Roadside IRS-Aided Vehicular Communication: Efficient Channel Estimation and Low-Complexity Beamforming Design

TL;DR

This paper introduces a roadside IRS-assisted vehicular communication system with a novel two-stage channel estimation scheme that efficiently handles high-mobility scenarios, significantly improving throughput without altering existing protocols.

Contribution

It proposes a new two-stage channel estimation method and low-complexity beamforming design for IRS-assisted vehicular communication, suitable for high-mobility environments.

Findings

Achieves high IRS passive beamforming gain

Enhances communication throughput in high-speed scenarios

Operates without changing existing transmission protocols

Abstract

Intelligent reflecting surface (IRS) has emerged as a promising technique to control wireless propagation environment for enhancing the communication performance cost-effectively.
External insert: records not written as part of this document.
Calculated properties

Mn2CoSi3 (space group Cmmm)
functional: OFR2
magnetization M: 0.00 μB per atom

CsMnF6 (space group R-3m), on the lattice of CsReF6
functional: DFT (r2SCAN)
magnetization M: 0.25 μB per atom

TiCo4Al3 (space group I4/mmm), at 12 GPa
functional: AM05
magnetization M: 0.01 μB per atom

Pb4CoMn3Y2 (space group P-4m2, no. 115)
functional: TM
remark: not the ground state; doubtful
magnetization M: 0.45 μB per atom

ilmenite NiTiO3 (space group R-3)
functional: mBJ
magnetization M: 0.40 μB per atom
observed: saturation moment per atom 0.446 μB (in a saturating field, 1.5 K, pulsed-field magnetisation)

Cu2PuSi2 (space group I4/mmm, no. 139)
functional: r2SCAN+SOC
magnetization M: 0.00 μB per atom

NiF2 (nickel difluoride) (space group Pa-3, no. 205), fixed PdF2 cell
functional: DFT (r2SCAN)
magnetization M: 0.67 μB per atom

NiAg2GeSe4 (space group I-4, no. 82), ferromagnetic order
functional: HISS
magnetization M: 0.25 μB per atom

Pt6NiFe (space group I4/mmm, no. 139)
functional: DFT (LDA)
magnetization M: 0.71 μB per atom

FeKO3 (space group Pm-3m, no. 221), moments aligned in the same direction
functional: DFT-PBEsol
magnetization M: 0.79 μB per atom

Fe3CoPtNi7 (space group Pmmm)
functional: DFT-PBEsol
magnetization M: 1.26 μB per atom

tetragonal V2ZnO4
functional: AM05
magnetization M: 0.00 μB per atom

MnLi2SiSe4 (space group I-4, no. 82)
functional: PBEsol+U
magnetization M: 0.00 μB per atom

HoTeH (space group P-6m2, no. 187)
functional: DFT (r2SCAN)
remark: not the ground state
magnetization M: 1.30 μB per atom

Cr2VNb2N5 (space group P1), Cm order
functional: HISS
magnetization M: 0.68 μB per atom

Co7Mn6 (space group R-3m, no. 166)
functional: DFT (r2SCAN)
magnetization M: 2.32 μB per atom

CoPtF6 (space group R-3)
functional: B3LYP
magnetization M: 0.38 μB per atom

CoIrRu4 (space group P3m1, no. 156), [11-20] axis strained by -2.4%, remaining dimensions unchanged
functional: BEEF-vdW
magnetization M: 0.24 μB per atom

Ca2VO4 (space group Pbam), spins alternating (010) planes
functional: LDA+U
magnetization M: 0.00 μB per atom

AlFeCu2O4 (space group P-3m1, no. 164)
functional: MS-B86bl
magnetization M: 0.12 μB per atom

Co3Mn2Si (space group Cmmm, no. 65)
functional: BEEF-vdW
magnetization M: 1.50 μB per atom

Ni7Mn (space group P-6m2, no. 187)
functional: hybrid DFT (HSE06)
magnetization M: 1.18 μB per atom

Fe2Pt5Ni3 (space group C2/m), +2% uniaxial strain along [010], other dimensions held
functional: DFT-PBEsol
magnetization M: 0.96 μB per atom

MnNa2SiSe4 (space group P-4, no. 81), (100) biaxial strain, ε = +1%
functional: optB88-vdW
magnetization M: 0.00 μB per atom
crystal & space group & system & method & remark & energy of substitution [eV] \\
\hline
FeHf5Sb2 & C2/c, monoclinic & molybdenum incorporated on the iron sublattice, site fraction 1/4 & r2SCAN+rVV10 & doubtful: it includes the strain energy of another functional's geometry & 0.37 \\
chalcopyrite P2SnZn & I-42d, tetragonal & platinum incorporated on the tin sublattice, site fraction 1/10 & DFT-HSE06 & doubtful: it includes the strain energy of another functional's geometry & 1.62 \\
As4Pa3 & I-43d, cubic & bismuth incorporated on the arsenic sublattice, site fraction 1/16 & PET-MAD-S 1.6 (machine-learned potential) & - & 2.01 \\
BiO4Sc & Cmmm, orthorhombic & yttrium incorporated on the scandium sublattice, site fraction 1/4 & DFT-r2SCAN & - & 0.06 \\
ordered HgSe0.5Te0.5 & P3m1, trigonal & phosphorus incorporated on the tellurium sublattice (site 1 of 3), site fraction 1/9 & PET-OMAD-S+D3(BJ) (machine-learned potential) & - & 0.64 \\
Cu2RbS4V & Ama2, orthorhombic & potassium incorporated on the rubidium sublattice, site fraction 1/4 & DFT-HSE06 & - & 0.14 \\
CuO & I4/m, tetragonal & silver incorporated on the copper sublattice, site fraction 1/16 & DFT-HSE06 & - & 0.72 \\
Pt7Sc3Si4 & P-1, triclinic & niobium incorporated on the scandium sublattice (16-fold site), site fraction 1/6 & DFT-r2SCAN & - & 2.13 \\
ordered In0.875Al0.125P0.5As0.5 & Cm, monoclinic & selenium incorporated on the phosphorus sublattice (site 2 of 4), site fraction 1/12 & MACE-MPA-0 (machine-learned potential) & - & -0.35 \\
NiCu2Al3 & P4/mmm & Co substituting for Cu, 1 in 8 & r2SCAN+rVV10 & - & -0.82 \\
Cu3Au-type Pd3Sn & - & molybdenum incorporated on the tin sublattice, site fraction 1/8 & PET-OMat-S (machine-learned potential) & - & 2.08 \\
Sc4Hf3ZrN8 & R-3m & C substituting for N (next to 2 Hf, 3 Sc and 1 Zr), 1 in 16 & SevenNet-0 (machine-learned potential) & - & 1.86 \\
Ca2RuNiGe2 & P-4m2 & Co substituting for Ru, 1 in 4 & DFT-PBEsol & - & 0.16 \\
CoGa3Sc & Pm-3m, cubic & silicon incorporated on the gallium sublattice (14-fold site), site fraction 1/18 & r2SCAN+SOC & - & 0.15 \\
Ni3Si & Pm-3m & Mn substituting for Si, 1 in 8 & DFT-r2SCAN & - & 1.34 \\
La3NTe3 & C2/m, monoclinic & carbon incorporated on the nitrogen sublattice, site fraction 1/4 & DFT-PBEsol & - & 3.85 \\
Au2NiSc3 & P4/mmm, tetragonal & platinum incorporated on the gold sublattice, site fraction 1/8 & r2SCAN+SOC & - & -0.82 \\
6H-BaFeO3 & P63/mmc & Cd substituting for Fe (site 2 of 2), 1 in 6 & optB88-vdW & doubtful: it includes the strain energy of another functional's geometry & 2.89 \\
CoTi2 & Fd-3m, cubic & niobium incorporated on the titanium sublattice (6-fold site), site fraction 1/16 & SevenNet-0 (machine-learned potential) & - & 0.67 \\
MgPbSn2Te4 & P2/m & Bi substituting for Pb, 1 in 4 & MACE-MPA-0 (machine-learned potential) & - & 0.43 \\
Co7Ge6Zr4 & Im-3m, cubic & calcium incorporated on the zirconium sublattice, site fraction 1/8 & PET-OMAD-S (machine-learned potential) & - & 1.40 \\
InSiTe3 & P-31m, trigonal & molybdenum incorporated on the tellurium sublattice, site fraction 1/18 & DFT (LDA) & doubtful: it includes the strain energy of another functional's geometry & 3.32 \\
ordered Ba0.5Ca0.5As & P-6m2, hexagonal & germanium incorporated on the arsenic sublattice, site fraction 1/16 & DFT-r2SCAN & - & 1.72 \\
gamma-CuTi-type AgTi & - & manganese incorporated on the titanium sublattice, site fraction 1/16 & DFT-PBEsol & - & 1.00 \\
Calculated properties

formula & symmetry & case & theory & calculated E_g [eV] & experiment \\
\hline
Ba2Au2Sn & Immm & (100) surface, 7.1 Å film & HSE06 & 0.00 & - \\
AgAl3 & Pmmn & - & r2SCAN+rVV10 & 0.00 & - \\
Y3IrCu2Al3 & P-62m & - & r²SCAN & 0.00 & - \\
Pb4SnTe5 & Immm & (100) surface, thickness t = 9.1 Å & LDA & 0.80 & Pb0.8Sn0.2Te (alloy, Fm-3m): band gap 0.21 eV (300 K, p-type, electrolyte contact, near-surface region, capacitance-voltage extrapolation) \\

{"compound": "titanium iridium germanide TiIrGe", "space_group": "#62", "experimental value": "a = 6.267, b = 3.944, c = 7.362 Å (polycrystal, 295 K, powder XRD, on the paper's own axes)", "method": "r²SCAN", "lattice parameter along the a axis [Å]": 6.294, "lattice parameter b [Å]": 3.944, "lattice parameter c [Å]": 7.363, "density [g/cm3]": 11.37, "mean nearest-neighbour (NN) spacing [Å]": 2.525, "shortest interatomic distance involving Ir [Å]": 2.435}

However, the rapidly time-varying channel in high-mobility communication scenarios such as vehicular communication renders it challenging to obtain the instantaneous channel state information (CSI) efficiently for IRS with a large number of reflecting elements. In this paper, we propose a new roadside IRS-aided vehicular communication system to tackle this challenge. Specifically, by exploiting the symmetrical deployment of IRSs with inter-laced equal intervals on both sides of the road and the cooperation among nearby IRS controllers, we propose a new two-stage channel estimation scheme with off-line and online training, respectively, to obtain the static/time-varying CSI required by the proposed low-complexity passive beamforming scheme efficiently. The proposed IRS beamforming and online channel estimation designs leverage the existing uplink pilots in wireless networks and do not require any change of the existing transmission protocol. Moreover, they can be implemented by each of IRS controllers independently, without the need of any real-time feedback from the user's serving BS. Simulation results show that the proposed designs can efficiently achieve the high IRS passive beamforming gain and thus significantly enhance the achievable communication throughput for high-speed vehicular communications.